◆ **ABOUT THIS EXERCISE**
Please list all the operating systems and system families across which, according to the executive summary of the specification below, the components provide a foundation for on-device service orchestration.

◆ **TEXT BLOCK**
This specification describes the behavior of the System Discovery Service, User Orchestration Agent, and Application Service Instances. It is intended for engineers, architects, platform integrators, and reviewers evaluating interoperability, security, and lifecycle behavior. It does not constitute legal advice, regulatory guidance, or a warranty of compliance with any jurisdiction’s statutory or contractual requirements. Implementers remain responsible for ensuring that deployments comply with applicable laws, privacy obligations, platform policies, and security standards. Any resemblance to existing specifications is for compatibility and clarity only.


Executive Summary

The architecture defines a unified, cross‑platform model for orchestrating local services under strict identity, lifecycle, and zero‑trust constraints. It introduces three cooperating components: the System Discovery Service, the User Orchestration Agent, and Application Service Instances. Together, these components provide a deterministic, secure, and interoperable foundation for on‑device service orchestration across Windows, Linux, macOS, iOS, Android, and embedded POSIX systems.

◆ **RECORDED INFORMATION**

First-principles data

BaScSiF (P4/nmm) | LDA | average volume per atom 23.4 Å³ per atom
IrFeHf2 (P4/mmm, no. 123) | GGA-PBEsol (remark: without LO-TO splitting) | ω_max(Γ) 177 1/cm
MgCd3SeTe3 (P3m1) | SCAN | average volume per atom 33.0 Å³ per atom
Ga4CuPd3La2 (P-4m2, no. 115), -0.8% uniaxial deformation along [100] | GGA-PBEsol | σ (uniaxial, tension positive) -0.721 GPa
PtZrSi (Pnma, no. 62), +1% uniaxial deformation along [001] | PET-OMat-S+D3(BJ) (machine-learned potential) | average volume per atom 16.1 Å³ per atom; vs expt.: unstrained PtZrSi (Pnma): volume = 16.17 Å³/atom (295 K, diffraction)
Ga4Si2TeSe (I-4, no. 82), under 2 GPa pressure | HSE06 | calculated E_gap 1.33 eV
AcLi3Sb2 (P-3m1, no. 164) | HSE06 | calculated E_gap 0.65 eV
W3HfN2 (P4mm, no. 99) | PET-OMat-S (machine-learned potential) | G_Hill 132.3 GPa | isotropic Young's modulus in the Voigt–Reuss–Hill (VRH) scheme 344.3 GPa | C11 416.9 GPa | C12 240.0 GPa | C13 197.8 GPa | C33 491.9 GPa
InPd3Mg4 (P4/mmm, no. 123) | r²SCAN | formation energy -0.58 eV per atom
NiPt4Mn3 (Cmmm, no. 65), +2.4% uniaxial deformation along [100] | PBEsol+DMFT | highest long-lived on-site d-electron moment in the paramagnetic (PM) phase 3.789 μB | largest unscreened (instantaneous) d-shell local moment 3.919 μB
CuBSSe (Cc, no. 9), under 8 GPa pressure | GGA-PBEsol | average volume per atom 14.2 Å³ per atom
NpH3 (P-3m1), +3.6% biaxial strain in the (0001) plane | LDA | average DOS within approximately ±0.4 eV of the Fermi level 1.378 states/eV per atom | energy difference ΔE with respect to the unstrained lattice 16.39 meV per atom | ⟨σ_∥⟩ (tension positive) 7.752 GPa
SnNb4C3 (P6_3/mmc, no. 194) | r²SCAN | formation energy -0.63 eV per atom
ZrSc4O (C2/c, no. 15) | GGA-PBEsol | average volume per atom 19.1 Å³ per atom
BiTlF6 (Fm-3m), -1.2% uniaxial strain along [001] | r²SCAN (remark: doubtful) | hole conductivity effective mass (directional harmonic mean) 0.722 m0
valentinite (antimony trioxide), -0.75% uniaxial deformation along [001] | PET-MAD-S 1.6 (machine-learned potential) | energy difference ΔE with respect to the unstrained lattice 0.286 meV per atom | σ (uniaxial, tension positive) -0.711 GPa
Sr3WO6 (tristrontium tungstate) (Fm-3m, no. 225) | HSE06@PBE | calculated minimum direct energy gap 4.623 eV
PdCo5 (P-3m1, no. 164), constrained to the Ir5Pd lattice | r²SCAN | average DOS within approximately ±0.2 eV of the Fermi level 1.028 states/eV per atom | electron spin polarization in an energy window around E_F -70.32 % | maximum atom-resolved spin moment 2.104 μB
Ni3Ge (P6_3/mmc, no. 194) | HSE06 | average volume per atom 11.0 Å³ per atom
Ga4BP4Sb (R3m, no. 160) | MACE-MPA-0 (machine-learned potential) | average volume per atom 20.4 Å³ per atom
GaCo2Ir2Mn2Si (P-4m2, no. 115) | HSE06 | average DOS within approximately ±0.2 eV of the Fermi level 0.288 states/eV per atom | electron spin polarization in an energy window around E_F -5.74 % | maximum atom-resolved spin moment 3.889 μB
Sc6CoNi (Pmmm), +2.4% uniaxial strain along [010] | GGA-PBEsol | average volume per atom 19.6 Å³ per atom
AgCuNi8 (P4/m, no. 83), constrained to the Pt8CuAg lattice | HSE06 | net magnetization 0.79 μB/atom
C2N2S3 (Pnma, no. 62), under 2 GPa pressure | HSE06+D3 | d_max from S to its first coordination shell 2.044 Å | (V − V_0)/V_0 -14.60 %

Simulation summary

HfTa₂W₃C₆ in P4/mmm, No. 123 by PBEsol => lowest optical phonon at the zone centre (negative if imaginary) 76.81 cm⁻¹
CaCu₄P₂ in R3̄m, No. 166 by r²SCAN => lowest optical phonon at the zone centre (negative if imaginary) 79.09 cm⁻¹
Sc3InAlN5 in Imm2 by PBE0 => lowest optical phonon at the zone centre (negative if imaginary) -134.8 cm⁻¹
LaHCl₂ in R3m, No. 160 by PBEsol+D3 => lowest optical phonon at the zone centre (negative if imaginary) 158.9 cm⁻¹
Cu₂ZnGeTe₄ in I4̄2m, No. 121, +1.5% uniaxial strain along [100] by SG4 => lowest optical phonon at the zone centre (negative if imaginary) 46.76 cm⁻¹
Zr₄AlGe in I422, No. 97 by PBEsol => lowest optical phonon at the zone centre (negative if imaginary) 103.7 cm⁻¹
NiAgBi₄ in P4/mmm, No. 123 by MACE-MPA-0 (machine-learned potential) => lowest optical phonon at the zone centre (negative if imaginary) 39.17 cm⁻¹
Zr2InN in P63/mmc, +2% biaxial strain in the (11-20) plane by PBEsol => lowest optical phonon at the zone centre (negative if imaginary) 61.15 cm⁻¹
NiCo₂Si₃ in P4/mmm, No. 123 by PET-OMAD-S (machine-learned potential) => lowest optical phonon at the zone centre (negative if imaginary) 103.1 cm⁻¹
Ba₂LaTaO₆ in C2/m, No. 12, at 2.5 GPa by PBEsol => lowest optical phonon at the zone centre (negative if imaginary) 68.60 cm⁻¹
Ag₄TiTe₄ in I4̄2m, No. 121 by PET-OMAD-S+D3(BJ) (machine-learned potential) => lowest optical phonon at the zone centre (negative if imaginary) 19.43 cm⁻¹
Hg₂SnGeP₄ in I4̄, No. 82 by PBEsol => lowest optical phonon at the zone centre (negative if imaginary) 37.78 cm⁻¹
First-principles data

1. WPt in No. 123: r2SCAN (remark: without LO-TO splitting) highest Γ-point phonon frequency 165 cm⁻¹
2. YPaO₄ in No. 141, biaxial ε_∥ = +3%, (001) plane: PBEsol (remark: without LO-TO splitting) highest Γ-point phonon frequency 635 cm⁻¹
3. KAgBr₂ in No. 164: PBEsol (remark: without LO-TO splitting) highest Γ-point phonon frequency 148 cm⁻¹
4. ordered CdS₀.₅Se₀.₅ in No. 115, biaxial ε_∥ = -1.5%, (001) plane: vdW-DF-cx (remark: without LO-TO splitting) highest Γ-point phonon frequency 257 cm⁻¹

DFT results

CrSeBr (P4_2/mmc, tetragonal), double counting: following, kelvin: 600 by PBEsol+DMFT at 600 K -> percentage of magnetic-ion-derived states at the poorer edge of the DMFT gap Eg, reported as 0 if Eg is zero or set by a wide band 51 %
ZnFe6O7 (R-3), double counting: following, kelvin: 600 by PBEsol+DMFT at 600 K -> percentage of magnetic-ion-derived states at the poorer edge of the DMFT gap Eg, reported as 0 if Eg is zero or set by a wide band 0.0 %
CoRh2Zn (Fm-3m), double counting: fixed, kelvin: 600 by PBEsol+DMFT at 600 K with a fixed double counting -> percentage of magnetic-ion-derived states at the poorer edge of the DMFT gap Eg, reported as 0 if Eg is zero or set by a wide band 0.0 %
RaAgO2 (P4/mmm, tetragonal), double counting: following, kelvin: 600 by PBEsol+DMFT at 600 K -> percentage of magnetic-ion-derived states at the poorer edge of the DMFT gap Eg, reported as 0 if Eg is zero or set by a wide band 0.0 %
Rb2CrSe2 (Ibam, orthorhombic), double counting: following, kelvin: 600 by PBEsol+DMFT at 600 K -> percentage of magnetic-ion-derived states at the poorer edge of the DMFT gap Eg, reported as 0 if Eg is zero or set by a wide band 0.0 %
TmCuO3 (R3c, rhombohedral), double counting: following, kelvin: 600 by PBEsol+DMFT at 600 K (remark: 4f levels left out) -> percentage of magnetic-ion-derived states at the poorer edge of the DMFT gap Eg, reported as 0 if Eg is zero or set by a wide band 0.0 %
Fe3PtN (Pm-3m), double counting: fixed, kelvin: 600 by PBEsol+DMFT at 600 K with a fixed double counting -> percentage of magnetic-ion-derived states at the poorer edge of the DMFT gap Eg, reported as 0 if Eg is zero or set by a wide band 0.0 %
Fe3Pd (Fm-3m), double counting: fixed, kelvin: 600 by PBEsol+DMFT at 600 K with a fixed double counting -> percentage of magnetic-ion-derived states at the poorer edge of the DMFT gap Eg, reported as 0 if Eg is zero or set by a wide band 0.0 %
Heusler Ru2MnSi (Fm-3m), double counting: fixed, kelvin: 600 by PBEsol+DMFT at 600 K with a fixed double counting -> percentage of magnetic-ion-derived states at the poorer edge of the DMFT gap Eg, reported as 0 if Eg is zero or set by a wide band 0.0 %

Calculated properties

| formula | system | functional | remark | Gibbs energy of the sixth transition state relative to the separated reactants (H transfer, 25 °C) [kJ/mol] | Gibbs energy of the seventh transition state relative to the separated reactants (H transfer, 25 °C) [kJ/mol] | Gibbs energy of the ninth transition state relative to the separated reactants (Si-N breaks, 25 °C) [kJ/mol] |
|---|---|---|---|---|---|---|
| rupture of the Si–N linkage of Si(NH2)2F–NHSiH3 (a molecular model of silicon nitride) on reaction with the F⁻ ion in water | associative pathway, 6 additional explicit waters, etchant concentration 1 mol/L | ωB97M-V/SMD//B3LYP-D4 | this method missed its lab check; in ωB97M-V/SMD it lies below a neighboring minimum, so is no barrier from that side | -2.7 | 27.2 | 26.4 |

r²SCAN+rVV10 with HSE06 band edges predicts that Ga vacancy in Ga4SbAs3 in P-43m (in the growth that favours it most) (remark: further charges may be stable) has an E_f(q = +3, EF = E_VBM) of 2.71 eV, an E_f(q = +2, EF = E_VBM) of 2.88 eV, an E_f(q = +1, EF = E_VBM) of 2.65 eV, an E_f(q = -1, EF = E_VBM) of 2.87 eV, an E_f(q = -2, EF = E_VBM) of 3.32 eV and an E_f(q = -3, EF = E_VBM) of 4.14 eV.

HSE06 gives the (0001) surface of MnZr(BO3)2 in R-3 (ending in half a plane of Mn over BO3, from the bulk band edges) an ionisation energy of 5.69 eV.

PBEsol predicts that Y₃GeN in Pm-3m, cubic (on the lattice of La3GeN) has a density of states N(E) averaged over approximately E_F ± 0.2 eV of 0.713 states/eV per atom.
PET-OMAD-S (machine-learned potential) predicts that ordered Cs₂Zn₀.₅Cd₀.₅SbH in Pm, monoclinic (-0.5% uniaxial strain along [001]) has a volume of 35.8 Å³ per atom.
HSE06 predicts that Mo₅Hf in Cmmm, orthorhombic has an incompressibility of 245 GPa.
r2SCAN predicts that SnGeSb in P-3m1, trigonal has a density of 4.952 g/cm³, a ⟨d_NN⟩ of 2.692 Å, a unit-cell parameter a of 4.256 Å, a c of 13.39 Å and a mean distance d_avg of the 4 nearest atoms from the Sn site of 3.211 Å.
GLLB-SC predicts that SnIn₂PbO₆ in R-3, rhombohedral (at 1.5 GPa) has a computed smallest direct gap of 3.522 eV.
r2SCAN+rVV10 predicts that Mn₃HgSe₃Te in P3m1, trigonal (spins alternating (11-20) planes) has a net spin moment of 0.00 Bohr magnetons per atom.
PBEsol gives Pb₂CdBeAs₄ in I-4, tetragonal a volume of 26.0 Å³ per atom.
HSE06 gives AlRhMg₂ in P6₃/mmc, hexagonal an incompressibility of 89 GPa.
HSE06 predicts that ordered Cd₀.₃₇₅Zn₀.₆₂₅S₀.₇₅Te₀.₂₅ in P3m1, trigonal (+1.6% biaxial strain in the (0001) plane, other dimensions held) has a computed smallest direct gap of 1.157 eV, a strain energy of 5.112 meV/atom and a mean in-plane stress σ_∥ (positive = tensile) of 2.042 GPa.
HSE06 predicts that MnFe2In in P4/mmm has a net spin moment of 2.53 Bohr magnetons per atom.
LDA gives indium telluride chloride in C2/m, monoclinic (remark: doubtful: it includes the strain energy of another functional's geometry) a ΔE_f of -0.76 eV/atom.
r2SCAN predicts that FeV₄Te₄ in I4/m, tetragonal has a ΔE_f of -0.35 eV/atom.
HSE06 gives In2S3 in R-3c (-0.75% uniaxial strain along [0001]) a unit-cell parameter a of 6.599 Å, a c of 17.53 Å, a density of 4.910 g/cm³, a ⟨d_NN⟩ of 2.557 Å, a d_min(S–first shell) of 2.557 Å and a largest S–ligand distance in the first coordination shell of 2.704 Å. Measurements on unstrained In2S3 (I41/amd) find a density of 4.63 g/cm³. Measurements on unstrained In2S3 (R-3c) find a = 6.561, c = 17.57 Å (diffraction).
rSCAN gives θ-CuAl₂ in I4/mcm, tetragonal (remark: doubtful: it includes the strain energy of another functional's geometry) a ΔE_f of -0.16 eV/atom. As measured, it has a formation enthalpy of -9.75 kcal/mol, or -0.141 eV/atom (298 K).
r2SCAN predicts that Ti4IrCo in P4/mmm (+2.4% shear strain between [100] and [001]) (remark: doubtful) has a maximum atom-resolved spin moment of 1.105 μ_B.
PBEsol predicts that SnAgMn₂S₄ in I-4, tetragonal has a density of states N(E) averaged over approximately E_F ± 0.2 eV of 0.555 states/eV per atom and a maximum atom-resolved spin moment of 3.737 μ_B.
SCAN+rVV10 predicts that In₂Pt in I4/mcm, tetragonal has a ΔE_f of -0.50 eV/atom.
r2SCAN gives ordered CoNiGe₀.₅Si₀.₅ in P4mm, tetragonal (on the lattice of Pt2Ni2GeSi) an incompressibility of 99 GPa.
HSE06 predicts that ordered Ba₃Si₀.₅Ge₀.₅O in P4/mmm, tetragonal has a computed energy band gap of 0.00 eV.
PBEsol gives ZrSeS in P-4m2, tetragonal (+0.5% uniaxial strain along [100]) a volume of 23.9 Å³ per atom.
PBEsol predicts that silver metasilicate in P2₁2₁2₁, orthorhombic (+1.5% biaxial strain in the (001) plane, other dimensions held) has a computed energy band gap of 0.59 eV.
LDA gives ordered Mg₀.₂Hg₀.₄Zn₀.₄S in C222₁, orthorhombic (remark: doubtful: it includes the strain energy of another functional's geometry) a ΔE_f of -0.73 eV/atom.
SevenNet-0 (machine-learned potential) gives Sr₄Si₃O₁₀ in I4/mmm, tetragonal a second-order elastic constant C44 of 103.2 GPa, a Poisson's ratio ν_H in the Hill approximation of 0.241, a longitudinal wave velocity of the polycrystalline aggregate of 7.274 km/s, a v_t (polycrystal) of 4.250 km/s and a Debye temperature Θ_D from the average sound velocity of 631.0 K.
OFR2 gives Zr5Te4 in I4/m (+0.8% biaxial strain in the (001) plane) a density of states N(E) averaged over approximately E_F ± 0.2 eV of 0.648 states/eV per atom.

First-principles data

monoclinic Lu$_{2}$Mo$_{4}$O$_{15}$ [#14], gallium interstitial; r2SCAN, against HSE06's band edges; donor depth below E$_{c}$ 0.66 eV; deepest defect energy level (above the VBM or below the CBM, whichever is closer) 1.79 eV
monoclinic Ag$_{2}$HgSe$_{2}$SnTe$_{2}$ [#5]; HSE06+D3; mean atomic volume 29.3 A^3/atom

◆ **TASK SOLUTION**
Windows, Linux, macOS, iOS, Android, and embedded POSIX systems.